For all that, the people who work at PI are the best. From the people serving in the canteen to the security staff on gates and car parks to the Media Liaison people, they are wonderful. Dealing with Kelsey about my media accreditation is always a joy and I always make it a point to go and thank her at the end of the meeting. In the office handing in my vest and retrieving the $20 deposit I thanked her just as Peter Mitchell walked in. I’ve got to know Peter pretty well too so I thanked him and complimented him on his great staff. “Oh, her,” he said, indicating Kelsey, “I keep telling her not to let you in. I saw your application and I put a big black cross through it but she over-ruled me and let you in anyway.” This at the end of a long and difficult meeting. Like I said, PI staff are tops.

The Purple Gang.

Some people come to PI to race and win, some people come to race and a small percentage come to just have fun. Nowhere was this more evident than in the case of The Purple Gang. Made up of sidecar racer, Wade Boyd (#273) and his best buddy, Eric Lindaeur (#619) These two American reprobates brought across Wade’s Kawasaki Z1000 from a couple of years ago and a hot-rod Moto Guzzi that the two of them have built and they spent the weekend kicking back and propping up the back end of the grid.

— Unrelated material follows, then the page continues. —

# Machine-learning estimates for possibly hypothetical materials (not first-principles results)

At the ML-r2SCAN level, Ba2MgGa4Si3 (space group P-4m2, No. 115) (remark: probably metallic, and in good metals electrons carry most of the heat) shows a minimum lattice thermal conductivity of 0.682 W/(m K). At the ML-r2SCAN+rVV10 level, CdF2·H2O (space group P21) shows a minimum lattice thermal conductivity of 1.02 W/(m K). According to ML-r2SCAN, Ta3Zn2C (space group I-4m2) (remark: probably metallic, and in good metals electrons carry most of the heat) has a minimum lattice thermal conductivity of 1.04 W/(m K). At the ML-r2SCAN level, NpAsTe (space group P4/nmm, No. 129) (remark: probably metallic, and in good metals electrons carry most of the heat) shows a minimum lattice thermal conductivity of 0.492 W/(m K). According to ML-r2SCAN, V4IrRu (space group P4/mmm, No. 123) (remark: probably metallic, and in good metals electrons carry most of the heat) has a minimum lattice thermal conductivity of 1.26 W/(m K). At the ML-r2SCAN level, Fe4MoCr3 (space group Pmmm, No. 47) (remark: probably metallic, and in good metals electrons carry most of the heat) shows a minimum lattice thermal conductivity of 1.30 W/(m K). According to ML-r2SCAN+rVV10, BeSn2Te4 (space group Cmcm, No. 63) (remark: probably metallic, and in good metals electrons carry most of the heat) has a minimum lattice thermal conductivity of 0.375 W/(m K). At the ML-r2SCAN level, Zr2Ni2Sb4Pd5Rh2 (space group Amm2, No. 38) (remark: probably metallic, and in good metals electrons carry most of the heat) shows a minimum lattice thermal conductivity of 0.736 W/(m K). At the ML-r2SCAN level, Ca5NiIn2 (space group I4/mcm, No. 140) (remark: probably metallic, and in good metals electrons carry most of the heat) shows a minimum lattice thermal conductivity of 0.439 W/(m K). At the ML-r2SCAN level, Ta7MoN8 (space group P-62m, No. 189) (remark: probably metallic, and in good metals electrons carry most of the heat) shows a minimum lattice thermal conductivity of 1.68 W/(m K). According to ML-r2SCAN+rVV10, La8GaCu3Ni5 (space group C2/m, No. 12) (remark: probably metallic, and in good metals electrons carry most of the heat) has a minimum lattice thermal conductivity of 0.421 W/(m K). According to ML-r2SCAN+rVV10, C4H6SrN6O8P2 (space group P21/c) has a minimum lattice thermal conductivity of 1.16 W/(m K). According to ML-r2SCAN, SrOsPtAs2 (space group I-4m2, No. 119) (remark: probably metallic, and in good metals electrons carry most of the heat) has a minimum lattice thermal conductivity of 0.481 W/(m K). At the ML-r2SCAN level, Nb3As (space group Pm-3n) (remark: probably metallic, and in good metals electrons carry most of the heat) shows a minimum lattice thermal conductivity of 1.06 W/(m K). According to ML-r2SCAN+U, CuPd2O3 (space group Cmme, No. 67) has a minimum lattice thermal conductivity of 1.05 W/(m K). According to ML-r2SCAN, AgBiF4 (space group P21/c) has a minimum lattice thermal conductivity of 0.562 W/(m K). At the ML-r2SCAN level, Pd3Hf7 (space group C2/m, No. 12) (remark: probably metallic, and in good metals electrons carry most of the heat) shows a minimum lattice thermal conductivity of 0.580 W/(m K). At the ML-r2SCAN level, Sc6RhBi2 (space group P-62m, No. 189) (remark: probably metallic, and in good metals electrons carry most of the heat) shows a minimum lattice thermal conductivity of 0.641 W/(m K). According to ML-r2SCAN+rVV10, BeFe2Bi4 (space group Cmcm, No. 63) (remark: probably metallic, and in good metals electrons carry most of the heat) has a minimum lattice thermal conductivity of 0.361 W/(m K). According to ML-r2SCAN, Ta2Cu12SnGeTe8Se8 (space group P4mm, No. 99) has a minimum lattice thermal conductivity of 0.464 W/(m K). At the ML-r2SCAN level, Mg15Ti6In9Si10Au5 (space group P-62m, No. 189) (remark: probably metallic, and in good metals electrons carry most of the heat) shows a minimum lattice thermal conductivity of 0.796 W/(m K). At the ML-r2SCAN level, Sc4MnPt5 (space group P4/mmm, No. 123) (remark: probably metallic, and in good metals electrons carry most of the heat) shows a minimum lattice thermal conductivity of 0.675 W/(m K). At the ML-r2SCAN level, Nd2In5Pb (space group Cmcm, No. 63) (remark: probably metallic, and in good metals electrons carry most of the heat) shows a minimum lattice thermal conductivity of 0.438 W/(m K). At the ML-r2SCAN level, Cu7Ge3 (space group C2/m, No. 12) (remark: probably metallic, and in good metals electrons carry most of the heat) shows a minimum lattice thermal conductivity of 0.85 W/(m K).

Now, to be fair, Wade did get a couple of top 10 finishes which was pretty impressive for a big, heavy and underpowered bike, but their lap times didn’t set the world alight and they did have their share of mechanical woes (thankfully the Guzzi problem proved to be minor) and nobody could say that they didn’t liven up the pits and the meeting. Wade’s wife, Christine, has some serious family issues at the moment so she couldn’t make the trip so no sidecar antics for Wade (in the end there weren’t any sidecar races anyway, boo, hiss) but it was a constant delight watching Eric and Wade go about their business in the pits and on the track. I don’t think I know any racer who has a more laid-back attitude to his racing than Wade and Eric, who I hadn’t met before, seems to be the perfect foil to his purple-haired compatriot. What a duo!

Time to go home.

Pyramid Rock, Phillip Island.

Since this year’s IC was as much about tourism as it was about the racing we took two whole days to get home, doing a “Melbourne to Wollongong via Darwin” effort. We started by some sightseeing on the Island, something I have never done in 8 years of going there and it truly is a lovely place.

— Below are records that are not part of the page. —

# Estimates from a network trained on simulations for materials that may not exist

We ran ML-r2SCAN+rVV10 on amorphous Sb53Te32S15 (remark: a learned potential made the glass) and found that its formation energy is 0.0 eV/atom.
We ran ML-r2SCAN+rVV10 on amorphous P42Sb23S21Te14 (remark: a learned potential made the glass) and found that its formation energy is 0.0 eV/atom.
When amorphous Ge35As12Sb16Te37 is calculated with ML-r2SCAN+rVV10 (remark: a learned potential made the glass), the formation energy is 0.1 eV/atom.
We ran ML-r2SCAN+rVV10 on amorphous (ZrO2)0.958(Ta2O5)0.042 (remark: a learned potential made the glass) and found that its formation energy is -3.6 eV/atom.
When amorphous Hf51Ga49 oxide is calculated with ML-r2SCAN+rVV10 (remark: a learned potential made the glass), the formation energy is -2.9 eV/atom.
We ran ML-r2SCAN+rVV10 on amorphous (ZnO)0.599(In2O3)0.198(HfO2)0.156(SnO2)0.048 (remark: a learned potential made the glass) and found that its formation energy is -2.0 eV/atom.
We ran ML-r2SCAN on amorphous Fe87B9Nb4 (remark: a learned potential made the glass) and found that its formation energy is 0.1 eV/atom.
We ran ML-r2SCAN+rVV10 on amorphous Si16As7S77 (remark: a learned potential made the glass) and found that its formation energy is -0.3 eV/atom.
We ran ML-r2SCAN+rVV10 on amorphous (Al2O3)0.73(Ga2O3)0.27 (remark: a learned potential made the glass) and found that its formation energy is -2.9 eV/atom.
We ran ML-r2SCAN+rVV10 on amorphous Ge22In15Te63 (remark: a learned potential made the glass) and found that its formation energy is -0.1 eV/atom.
When amorphous Ge67S33 is calculated with ML-r2SCAN+rVV10 (remark: a learned potential made the glass), the formation energy is 0.0 eV/atom.
When amorphous Hf47Si42Sc11 oxynitride with 39% N is calculated with ML-r2SCAN+rVV10 (remark: a learned potential made the glass), the formation energy is -2.6 eV/atom.
We ran ML-r2SCAN+rVV10 on amorphous Si76B24 oxide (remark: a learned potential made the glass) and found that its formation energy is -2.9 eV/atom.
We ran ML-r2SCAN+rVV10 on amorphous (TiO2)0.509(SiO2)0.335(B2O3)0.156 (remark: a learned potential made the glass) and found that its formation energy is -3.0 eV/atom.
We ran ML-r2SCAN+rVV10 on amorphous (GeO2)0.696(Ta2O5)0.171(Al2O3)0.095(HfO2)0.038 (remark: a learned potential made the glass) and found that its formation energy is -2.3 eV/atom.
When amorphous (SnO2)0.5(ZnO)0.25(ZrO2)0.16(SiO2)0.09 is calculated with ML-r2SCAN+rVV10 (remark: a learned potential made the glass), the formation energy is -2.1 eV/atom.
When amorphous Ga37Se63 is calculated with ML-r2SCAN+rVV10 (remark: a learned potential made the glass), the formation energy is -0.5 eV/atom.
When amorphous Hf89Y7Al4 oxynitride with 23% N is calculated with ML-r2SCAN+rVV10 (remark: a learned potential made the glass), the formation energy is -3.2 eV/atom.
When amorphous (In2O3)0.7(Ga2O3)0.22(Al2O3)0.08 is calculated with ML-r2SCAN+rVV10 (remark: a learned potential made the glass), the formation energy is -1.9 eV/atom.
When amorphous (TiO2)0.67(ZrO2)0.27(SiO2)0.06 is calculated with ML-r2SCAN+rVV10 (remark: a learned potential made the glass), the formation energy is -3.4 eV/atom.
When amorphous Ge70Zr17Y13 oxide is calculated with ML-r2SCAN+rVV10 (remark: a learned potential made the glass), the formation energy is -2.3 eV/atom.
We ran ML-r2SCAN+rVV10 on amorphous La51B17N19H13 (ρ = 2.275 g/cm³) (remark: a learned potential made the glass) and found that its formation energy is -0.7 eV/atom.
We ran ML-r2SCAN on amorphous W53Zr19B28 (remark: a learned potential made the glass) and found that its formation energy is 0.0 eV/atom.
When amorphous (In2O3)0.818(HfO2)0.182 is calculated with ML-r2SCAN+rVV10 (remark: a learned potential made the glass), the formation energy is -2.0 eV/atom.
We ran ML-r2SCAN+rVV10 on amorphous Si16Ge6Te32Se46 (remark: a learned potential made the glass) and found that its formation energy is -0.2 eV/atom.
We ran ML-r2SCAN+rVV10 on amorphous (ZrO2)0.507(Y2O3)0.254(K2O)0.239 (remark: a learned potential made the glass) and found that its formation energy is -3.4 eV/atom.
We ran ML-r2SCAN+rVV10 on amorphous Zr28Te31Se41 (remark: a learned potential made the glass) and found that its formation energy is -0.8 eV/atom.
We ran ML-r2SCAN+rVV10 on amorphous (ZrO2)0.681(SrO)0.272(Al2O3)0.047 (remark: a learned potential made the glass) and found that its formation energy is -3.6 eV/atom.
We ran ML-r2SCAN+rVV10 on amorphous Bi46Ni40Ti14 oxide (remark: a learned potential made the glass) and found that its formation energy is -1.7 eV/atom.
When amorphous Si93Al3Zr4 at 3.338 g/cm³ is calculated with ML-r2SCAN+rVV10 (remark: a learned potential made the glass), the formation energy is 0.2 eV/atom.
We ran ML-r2SCAN+rVV10 on amorphous La79Si21 oxide (remark: a learned potential made the glass) and found that its formation energy is -3.6 eV/atom.
We ran ML-r2SCAN+rVV10 on amorphous (Al2O3)0.437(ZrO2)0.385(HfO2)0.133(Y2O3)0.044 (remark: a learned potential made the glass) and found that its formation energy is -3.4 eV/atom.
Estimates from a network trained on simulations.

ML-r2SCAN on a learned potential's paths run on Mn₂FeRu [I4̄m2], vacancy-mediated Fe self-diffusion, path: the easiest finished: migration energy ΔEm = 1.2 eV
ML-r2SCAN on a learned potential's paths run on AgYS2 [I-42d], Ag migration by the vacancy mechanism, charge: 1, path: the easiest finished: migration energy ΔEm = 0.4 eV
ML-r2SCAN+rVV10 on a learned potential's paths run on CdIn₂SnSb₄ [I4̄2m], Sb hopping between interstitial positions, path: the easiest finished: migration energy ΔEm = 0.4 eV
ML-r2SCAN+rVV10 on a learned potential's paths run on RbSbCl₆ [C2/c], Cl hopping between interstitial positions, ion charge: -1, path: the easiest finished: migration energy ΔEm = 0.5 eV
ML-HSE06 on a learned potential's paths run on Cu₃V₂O₈ [P1̄], vacancy-mediated Cu self-diffusion, ion charge: 2, path: the easiest finished: migration energy ΔEm = 0.9 eV
ML-r2SCAN on a learned potential's paths run on MoPt [P4/mmm], Mo hopping between interstitial positions, path: the easiest finished: migration energy ΔEm = 0.8 eV
ML-r2SCAN on a learned potential's paths run on BaBiO(BO₃) [Pnma], vacancy-mediated Ba self-diffusion, ion charge: 2, path: the easiest finished: migration energy ΔEm = 2.5 eV
ML-r2SCAN+rVV10 on a learned potential's paths run on Sr₂Ni₃ZnAs₄ [P4̄m2], vacancy-mediated Ni self-diffusion, path: the easiest finished: migration energy ΔEm = 1.3 eV
ML-r2SCAN on a learned potential's paths run on V₂O₅ [C2/c], vacancy-mediated O self-diffusion, ion charge: -2, path: the easiest finished: migration energy ΔEm = 0.9 eV
ML-r2SCAN on a learned potential's paths run on Ba₃VGe₂ [Pnma], Ba hopping between interstitial positions, path: the easiest finished: migration energy ΔEm = 0.3 eV
ML-r2SCAN on a learned potential's paths run on EuAl [Pmmn], Al hopping between interstitial positions, path: the easiest finished: migration energy ΔEm = 0.6 eV
ML-r2SCAN on a learned potential's paths run on Ag₁₂Au₁₇ [I4̄3m], Ag hopping between interstitial positions, path: the easiest finished: migration energy ΔEm = 0.3 eV
ML-r2SCAN on a learned potential's paths run on RaCa₇W₈O₃₂ [C2], vacancy-mediated W self-diffusion, ion charge: 2, path: the easiest finished: migration energy ΔEm = 2.2 eV
ML-r2SCAN on a learned potential's paths run on DyYScPaO₇ [P2/c], vacancy-mediated O self-diffusion, ion charge: -2, path: the easiest finished: migration energy ΔEm = 0.6 eV
ML-r2SCAN+rVV10 on a learned potential's paths run on Bi₂Te₃ [R3̄m], vacancy-mediated Bi self-diffusion, ion charge: 3, path: the easiest finished: migration energy ΔEm = 1.4 eV
ML-r2SCAN+rVV10 on a learned potential's paths run on YBS₃ [P2₁/c], vacancy-mediated Y self-diffusion, ion charge: 2, path: the easiest finished: migration energy ΔEm = 1.6 eV
ML-r2SCAN on a learned potential's paths run on BaNbO₃ [Pm3̄m], O hopping between interstitial positions, path: the easiest finished: migration energy ΔEm = 0.6 eV
ML-r2SCAN on a learned potential's paths run on Ho₂O₂Se [I4/mmm], vacancy-mediated O self-diffusion, ion charge: 2, path: the easiest finished: migration energy ΔEm = 0.9 eV
ML-r2SCAN on a learned potential's paths run on inverse spinel Cd₂SnO₄ [P4₁22], Cd hopping between interstitial positions, ion charge: 2, path: the easiest finished: migration energy ΔEm = 0.2 eV
ML-HSE06 on a learned potential's paths run on Ba₃Ra₂₁Ge₈O₈ [Pnma], vacancy-mediated Ra self-diffusion, ion charge: 2, path: the easiest finished: migration energy ΔEm = 0.6 eV
ML-r2SCAN+rVV10 on a learned potential's paths run on GaS [P-3c1], S migration by the interstitial mechanism, path: the easiest finished: migration energy ΔEm = 0.7 eV
ML-r2SCAN on a learned potential's paths run on SrHf7N8 [Fm-3m], N migration by the vacancy mechanism, path: the easiest finished: migration energy ΔEm = 3.1 eV
ML-r2SCAN on a learned potential's paths run on Ra₂ZrO₄ [I4/mmm], vacancy-mediated Ra self-diffusion, ion charge: 2, path: the easiest finished: migration energy ΔEm = 1.8 eV
ML-HSE06 on a learned potential's paths run on TaTi₂FeTcO₁₀ [P1̄], vacancy-mediated Ta self-diffusion, ion charge: 2, path: the easiest finished: migration energy ΔEm = 3.0 eV
ML-r2SCAN on a learned potential's paths run on Ho₆FeSb₂ [P6̄2m], Fe hopping between interstitial positions, path: the easiest finished: migration energy ΔEm = 0.9 eV
ML-r2SCAN on a learned potential's paths run on SrO₂ [I4₁/acd], vacancy-mediated O self-diffusion, ion charge: 2, path: the easiest finished: migration energy ΔEm = 0.9 eV
ML-HSE06 on a learned potential's paths run on VSrO₂ [R3̄m], vanadium hopping between interstitial positions, ion charge: 1, path: the easiest finished: migration energy ΔEm = 1.2 eV
ML-r2SCAN on a learned potential's paths run on BaSb₂O₆ [Pbam], vacancy-mediated O self-diffusion, ion charge: -2, path: the easiest finished: migration energy ΔEm = 0.8 eV
ML-HSE06 on a learned potential's paths run on Sr₂CoNbO₆ [Fm3̄m], Sr hopping between interstitial positions, ion charge: 2, path: the easiest finished: migration energy ΔEm = 1.6 eV
ML-HSE06 on a learned potential's paths run on LiMg₂GaSe₄ [Pmn2₁], vacancy-mediated Li self-diffusion, ion charge: 1, path: the easiest finished: migration energy ΔEm = 0.7 eV
ML-r2SCAN+U on a learned potential's paths run on CuBe2CoO4 [R-3m], Co migration by the vacancy mechanism, charge: 2, path: the easiest finished: migration energy ΔEm = 2.1 eV
ML-r2SCAN on a learned potential's paths run on PtIn₂ [I4₁/amd], vacancy-mediated In self-diffusion, path: the easiest finished: migration energy ΔEm = 0.6 eV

We then wound our ways up through the Dandenongs, The Black Spur, Healesville, Alexandra and out onto the Hume at Benalla. We overnighted in our favourite motel in Albury and then headed east along the Murray Valley Highway to Corryong. What a great road that is. From Corryong we headed up into the Snowy Mountains, falling into company with a group of 4 bikes who were obviously touring like us. At one of the lookouts we caught them stopped admiring the scenery and were amazed to find that the riders all come from Wollongong, it’s a small world.

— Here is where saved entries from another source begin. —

Fm-3m LiI(110) covered by I-42d CdSiAs2(101); ML-r2SCAN+rVV10 with HSE06 band edges; conduction band lineup (CdSiAs2 measured from LiI) -2.10 eV
R-3c Al2O3(0001) on P63mc InN(10-10); ML-r2SCAN+rVV10 with HSE06 band edges; conduction band lineup (Al2O3 measured from InN) 5.32 eV
Cmc2_1 Bi2SiO5(100) covered by P-4m2 InGaP2(001) [zincblende (100)]; ML-r2SCAN+rVV10 with HSE06 band edges; conduction band lineup (InGaP2 measured from Bi2SiO5) 0.24 eV
P6_3mc ZnO(10-10) covered by P6_3/mmc K3P(0001); ML-r2SCAN+rVV10 with HSE06 band edges; conduction band lineup (K3P measured from ZnO) 0.57 eV
P4/nmm BiOF(001) covered by P-31m CaSb2O6(10-12); ML-r2SCAN+rVV10 with HSE06 band edges; conduction band lineup (CaSb2O6 measured from BiOF) -0.03 eV
Fm-3m MgSe(100) covered by P2_13 FeSi(100); ML-r2SCAN+rVV10 with HSE06 band edges; conduction band lineup (FeSi measured from MgSe) -0.17 eV
F-43m InAs(100) on Fd-3m Si(110), fit 2; ML-r2SCAN+rVV10 with HSE06 band edges; conduction band lineup (InAs measured from Si) -0.72 eV
P3_121 Te(10-10) covered by P2_1/c Ba2Bi2O5(100); ML-r2SCAN+rVV10 with HSE06 band edges; conduction band lineup (Ba2Bi2O5 measured from Te) 0.83 eV
P2_1/c Ca3WO6(001) covered by F-43m BN(100); ML-r2SCAN+rVV10 with HSE06 band edges; conduction band lineup (BN measured from Ca3WO6) 3.36 eV
P6_3/mmc InSe(0001) covered by Fd-3m MgAl2O4(111); ML-r2SCAN+rVV10 with HSE06 band edges; conduction band lineup (MgAl2O4 measured from InSe) 5.61 eV
F-43m InP(110) covered by Pnma Sr3GeO(010); ML-r2SCAN+rVV10 with HSE06 band edges; conduction band lineup (Sr3GeO measured from InP) 0.45 eV
P4_2/mnm GeO2(110) covered by Pnma SrZnO2(001); ML-r2SCAN+rVV10 with HSE06 band edges; conduction band lineup (SrZnO2 measured from GeO2) 0.70 eV
Pmc2_1 ScAlN2(010) [wurtzite (10-10)] covered by P-3m1 SnSe2(0001), lattice match 3; ML-r2SCAN+rVV10 with HSE06 band edges; conduction band lineup (SnSe2 measured from ScAlN2) -3.10 eV
P-4m2 Ga2AsP(100) [zincblende (110)] covered by Pnma SrCaSi(001); ML-r2SCAN+rVV10 with HSE06 band edges; conduction band lineup (SrCaSi measured from Ga2AsP) -0.58 eV
I-4 InPS4(100) covered by P4_2/mnm SnO2(100); ML-r2SCAN+rVV10 with HSE06 band edges; conduction band lineup (SnO2 measured from InPS4) -2.24 eV
Pnma SrZnO2(001) covered by F-43m HfPdSn(100); ML-r2SCAN+rVV10 with HSE06 band edges; conduction band lineup (HfPdSn measured from SrZnO2) -0.34 eV
Fd-3m Si(111) covered by F-43m BeSe(110); ML-r2SCAN+rVV10 with HSE06 band edges; conduction band lineup (BeSe measured from Si) 0.77 eV
Pm-3m KZnF3(100) covered by F-43m GaSb(100); ML-r2SCAN+rVV10 with HSE06 band edges; conduction band lineup (GaSb measured from KZnF3) -1.45 eV
Cmc2_1 Mg2PN3(100) covered by F-43m CdS(100); ML-r2SCAN+rVV10 with HSE06 band edges; conduction band lineup (CdS measured from Mg2PN3) -3.44 eV
Fm-3m KCl(100) covered by Fm-3m MgO(100); ML-r2SCAN+rVV10 with HSE06 band edges; conduction band lineup (MgO measured from KCl) 1.36 eV
P6_3/mmc MoTe2(0001) covered by C2/m Al2O3(100); ML-r2SCAN+rVV10 with HSE06 band edges; conduction band lineup (Al2O3 measured from MoTe2) 2.63 eV
P-3m1 HfS2(0001) covered by Fm-3m NaBr(100); ML-r2SCAN+rVV10 with HSE06 band edges; conduction band lineup (NaBr measured from HfS2) 3.48 eV
I4_1/a CaZnF4(101) covered by Cmcm KCuO2(010); ML-r2SCAN+rVV10 with HSE06 band edges; conduction band lineup (KCuO2 measured from CaZnF4) -1.90 eV
Pm-3m CsCl(110) on R-3m RbNdO2(10-14); ML-r2SCAN+rVV10 with HSE06 band edges (remark: 4f levels left out); conduction band lineup (CsCl measured from RbNdO2) -0.04 eV
P-3m1 HfSe2(0001) on P-421m AgYTe2(100); ML-r2SCAN+rVV10 with HSE06 band edges; conduction band lineup (HfSe2 measured from AgYTe2) -0.22 eV
Pna2_1 MgGeN2(010) covered by Fm-3m AgCl(100); ML-r2SCAN+rVV10 with HSE06 band edges; conduction band lineup (AgCl measured from MgGeN2) -1.75 eV
Pnma MoO3(100) covered by Fm-3m RbF(100); ML-r2SCAN+rVV10 with HSE06 band edges; conduction band lineup (RbF measured from MoO3) 5.43 eV
C2/m As2Te3(100) covered by F-43m AlAs(100); ML-r2SCAN+rVV10 with HSE06 band edges; conduction band lineup (AlAs measured from As2Te3) 1.02 eV
Fm-3m Rb2Se(110) covered by P-3m1 La2O3(01-11); ML-r2SCAN+rVV10 with HSE06 band edges; conduction band lineup (La2O3 measured from Rb2Se) 1.41 eV
R-3m BaGeF6(10-10) covered by Fdd2 Au2O3(010); ML-r2SCAN+rVV10 with HSE06 band edges; conduction band lineup (Au2O3 measured from BaGeF6) -2.50 eV
P6_3/mmc BN(0001) covered by Imma Zn2SnO4(001) [spinel (100)]; ML-r2SCAN+rVV10 with HSE06 band edges; conduction band lineup (Zn2SnO4 measured from BN) -3.05 eV
P2/c ScNbO4(010) covered by Fd-3m C(111); ML-r2SCAN+rVV10 with HSE06 band edges; conduction band lineup (C measured from ScNbO4) 2.77 eV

We stopped at Jindabyne for lunch and then pressed on. We took the back road across to Dalgety coming out on the Bombala Road at Ando and the out onto the Snowy Valley highway. Down Brown Mountain to Bega and up the coast to home. The last part of the journey was pretty uneventful except for navigating a shrieking storm just north of Batemans Bay. We arrived home late on Tuesday afternoon and are already making plans for IC2020. The Island Classic IS the most fun that you can have with your clothes on and next year’s event can’t come soon enough.